Tue Mar 24 05:23:39 GMT 2009

John Arbash Meinel wrote:

> I realized that my submission still has some "assert" statement, which
> I'll certainly clean out before I submit.

Please. There's also an "import pdb; ..." in _remove_node which needs to go.
I'd be tempted to remove the asserts altogether in _record_access as that
code path ought to be hit often, but I'll let you make the call on that.

bb:tweak

Some other tweaks ...

>      def add(self, key, value, cleanup=None):
>          """Add a new value to the cache.
>  
> @@ -61,20 +137,29 @@
>                          'value' sohuld be cleaned up.
>          """

The docstrings for the add methods needs some tweaks:

1. "..., call cleanup, passing it the key and value ..."
2. s/sohuld/should/
3. It refers to the "queue" when "cache" would be better?

The docstring for LRUSizeCache() also needs a tweak: it says that
the values must support len() when in fact the compute_size parameter
can be used instead.

> -        # This approximates that texts are > 0.5k in size.
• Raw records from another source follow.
DFT results

formula & method & remark & result \\
\hline
tetragonal InGaP$_{2}$(112) [zincblende (110)]/cubic AlAs(110) heterojunction & r2SCAN+rVV10 with dielectric-dependent hybrid r2SCAN band edges & not checked against measurements & VBM of InGaP$_{2}$ relative to AlAs 0.27 eV; CBM of InGaP$_{2}$ relative to AlAs -0.07 eV \\
zircon-type HfSiO$_{4}$(101)/tetragonal AlInP$_{2}$(112) [zincblende (110)] heterojunction & r2SCAN+rVV10 with HSE06 band edges & - & VBM of HfSiO$_{4}$ relative to AlInP$_{2}$ -2.73 eV; CBM of HfSiO$_{4}$ relative to AlInP$_{2}$ 2.37 eV \\
I-42d ZnGeP2(110) on I-42d CuAlSe2(110) & r2SCAN+rVV10 & not checked against measurements & VBM of ZnGeP$_{2}$ relative to CuAlSe$_{2}$ -0.06 eV; CBM of ZnGeP$_{2}$ relative to CuAlSe$_{2}$ -0.18 eV \\
α-Li$_{2}$O(111)/zircon-type NbBO$_{4}$(100) heterojunction & r2SCAN+rVV10 with HSE06 band edges & - & VBM of Li$_{2}$O relative to NbBO$_{4}$ -0.52 eV; CBM of Li$_{2}$O relative to NbBO$_{4}$ 1.84 eV \\
cubic ScNiBi(110)/monoclinic As$_{2}$Se$_{3}$(010) heterojunction & r2SCAN+rVV10 with HSE06 band edges & - & VBM of ScNiBi relative to As$_{2}$Se$_{3}$ 1.26 eV; CBM of ScNiBi relative to As$_{2}$Se$_{3}$ -0.50 eV \\
cubic Sc$_{4}$C$_{3}$(100)/tetragonal Zr$_{3}$GeO$_{8}$(001) heterojunction & r2SCAN+rVV10 with HSE06 band edges & - & VBM of Sc$_{4}$C$_{3}$ relative to Zr$_{3}$GeO$_{8}$ 4.00 eV; CBM of Sc$_{4}$C$_{3}$ relative to Zr$_{3}$GeO$_{8}$ -0.74 eV \\
hexagonal MoTe$_{2}$(0001)/hexagonal LiO(0001) heterojunction & r2SCAN+rVV10 with HSE06 band edges & - & VBM of MoTe$_{2}$ relative to LiO 0.06 eV; CBM of MoTe$_{2}$ relative to LiO -3.09 eV \\
cubic TlBr(110)/SiO$_{2}$(100) [P4$_{1}$2$_{1}$2] heterojunction & r2SCAN+rVV10 with HSE06 band edges & - & VBM of TlBr relative to SiO$_{2}$ 2.79 eV; CBM of TlBr relative to SiO$_{2}$ -2.91 eV \\
P63/mmc Li3P(0001) on R-3m Cs2O(0001) & r2SCAN+rVV10 with HSE06 band edges & - & VBM of Li$_{3}$P relative to Cs$_{2}$O -0.62 eV; CBM of Li$_{3}$P relative to Cs$_{2}$O -1.60 eV \\
orthorhombic ScAlN$_{2}$(100) [wurtzite (11-20)]/wurtzite-stannite Cu$_{2}$ZnSiS$_{4}$(110) heterojunction & r2SCAN+rVV10 with HSE06 band edges & - & VBM of ScAlN$_{2}$ relative to Cu$_{2}$ZnSiS$_{4}$ -0.14 eV; CBM of ScAlN$_{2}$ relative to Cu$_{2}$ZnSiS$_{4}$ 1.37 eV \\
hexagonal GaN(10-10)/6H SiC(0001)A heterojunction, lattice match 2 & r2SCAN+rVV10 with dielectric-dependent hybrid r2SCAN band edges & this method missed its lab check & VBM of GaN relative to SiC -0.94 eV; CBM of GaN relative to SiC -0.52 eV \\
orthorhombic AlInN$_{2}$(010) [wurtzite (10-10)]/rhombohedral AgScO$_{2}$(0001) heterojunction & r2SCAN+rVV10 with HSE06 band edges & - & VBM of AlInN$_{2}$ relative to AgScO$_{2}$ -0.56 eV; CBM of AlInN$_{2}$ relative to AgScO$_{2}$ -1.57 eV \\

It only really
> -        # effects when we clean up the queue, so we don't want it to be too
> -        # large.
>          self._update_max_size(max_size, after_cleanup_size=after_cleanup_size)
>          LRUCache.__init__(self, max_cache=max(int(max_size/512), 1))
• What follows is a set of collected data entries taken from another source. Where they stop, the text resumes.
Crystal & Space group & Theory & Remark & Energy of mixing from Ba2GeSe2Te2 and Ba2GeSe2S2 in the P21/m structure [meV/atom] \\
\hline
Ba$_2$GeSe$_2$TeS & Pm, monoclinic & GGA-PBEsol & doubtful: the cell and its end members may not have kept one structure & 17.89 \\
Calculated properties

Calculations on Ba3Fe2PbO9 in P-3m1, trigonal with HSE06 (remark: not the ground state) yield a ΔHf of -1.9 eV atom⁻¹.
With HSE06, we obtain for Ba3Hf2PbO9 in P-3m1, trigonal a ΔHf of -2.9 eV atom⁻¹.
Calculations on ZnC2N2S2 in C2/m, monoclinic with HSE06 (remark: doubtful: it includes the strain energy of another functional's geometry) yield a ΔHf of 0.1 eV atom⁻¹.
Calculations on Sn2SO2 in Cm, monoclinic with r2SCAN+rVV10 yield a ΔHf of -1.2 eV atom⁻¹.
With PBEsol, we obtain for Ti5HfCN5 in P3m1, trigonal a ΔHf of -1.7 eV atom⁻¹.
With r2SCAN, we obtain for YScZr in P3m1, trigonal a ΔHf of 0.1 eV atom⁻¹.
With rVV10, we obtain for LaTiO in P4/nmm, tetragonal a ΔHf of -1.9 eV atom⁻¹.
With SevenNet-l3i5 (machine-learned potential), we obtain for CaRhNiSn2 in I-4m2, tetragonal a ΔHf of -0.5 eV atom⁻¹.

Computed values

## La4SbP2Te (space group P2/m), on the lattice of La4SbP2Se
HSE06 results
near-Fermi-level density of states (DOS, window half-width ≈ 0.2 eV): 0.263 states/eV per atom
G_VRH: 43.59 GPa
Hill-averaged Young's modulus: 110.6 GPa
ν (Hill average): 0.269
aggregate compressional wave velocity VP: 4.751 km/s
shear sound speed (polycrystalline): 2.670 km/s

## Ca5Au4Al (space group P4/mmm, tetragonal)
PBEsol results
near-Fermi-level density of states (DOS, window half-width ≈ 0.2 eV): 0.660 states/eV per atom

## La2CrCo3P4 (space group P-4m2, tetragonal)
PBEsol results
remark: doubtful
near-Fermi-level density of states (DOS, window half-width ≈ 0.2 eV): 0.460 states/eV per atom

## CaCu5As4 (space group P-3m1, trigonal)
BLYP results
near-Fermi-level density of states (DOS, window half-width ≈ 0.2 eV): 0.465 states/eV per atom

## Ta4Pd (space group I4/m, tetragonal), at 2.5 GPa
PBEsol results
near-Fermi-level density of states (DOS, window half-width ≈ 0.2 eV): 0.880 states/eV per atom

## In2Cu2Sn3 (space group I4/mmm)
HSE06 results
near-Fermi-level density of states (DOS, window half-width ≈ 0.2 eV): 0.388 states/eV per atom

## Ti3Mo4 (space group I4/mmm, tetragonal), +0.8% biaxial strain in the (001) plane
r²SCAN+SOC results
near-Fermi-level density of states (DOS, window half-width ≈ 0.2 eV): 1.015 states/eV per atom

## Zr2CoSi2 (space group Immm, orthorhombic)
LDA results
near-Fermi-level density of states (DOS, window half-width ≈ 0.2 eV): 0.620 states/eV per atom

## MgCu4P2 (space group R-3m, rhombohedral), +2% uniaxial strain along [11-20]
PBEsol results
near-Fermi-level density of states (DOS, window half-width ≈ 0.2 eV): 0.148 states/eV per atom
energy relative to the unstrained structure: 1.351 meV per atom
axial stress under uniaxial loading (tensile positive): 1.774 GPa

## Ba2NbMoO6 (space group Fm-3m, cubic), at 20 GPa
MS-PBEl results
remark: not the ground state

This int(max_size/512) magic appears twice in the code and it's a complete
mystery to me. I gather that comment was trying to explain it in one of
those places. For the sake of code clarity, I'd appreciate it if that magic
was moved into a method that explained the basis for the heuristic.

>          value_len = self._compute_size(value)
>          if value_len >= self._after_cleanup_size:
> +            if node is not None:
> +                # The new value is too large, we won't be replacing the value,
> +                # just removing the node completely
> +                self._remove_node(node)
>              return

Hmm. I was uncomfortable about this at first but I think your logic here
is sound. I wonder if it's worthy of a mutter() so we get a clue that the
cache size needs consideration/tuning?

> -        self.assertEqual([1, 2, 3, 4, 5, 2, 5, 3, 2], list(cache._queue))
> -        self.assertEqual({1:1, 2:3, 3:2, 4:1, 5:2}, cache._refcount)
> -
> -        # Compacting should save the last position
> -        cache._compact_queue()
> -        self.assertEqual([1, 4, 5, 3, 2], list(cache._queue))
> -        self.assertEqual({1:1, 2:1, 3:1, 4:1, 5:1}, cache._refcount)
> +        self.assertEqual([2, 3, 5, 4, 1], [n.key for n in cache._walk_lru()])
>  

I'm happy with your changes to the tests but test_compact_preserves_last_access_order()
needs renaming if the test is no longer testing that. :-)

Otherwise, well done on this.

Ian C.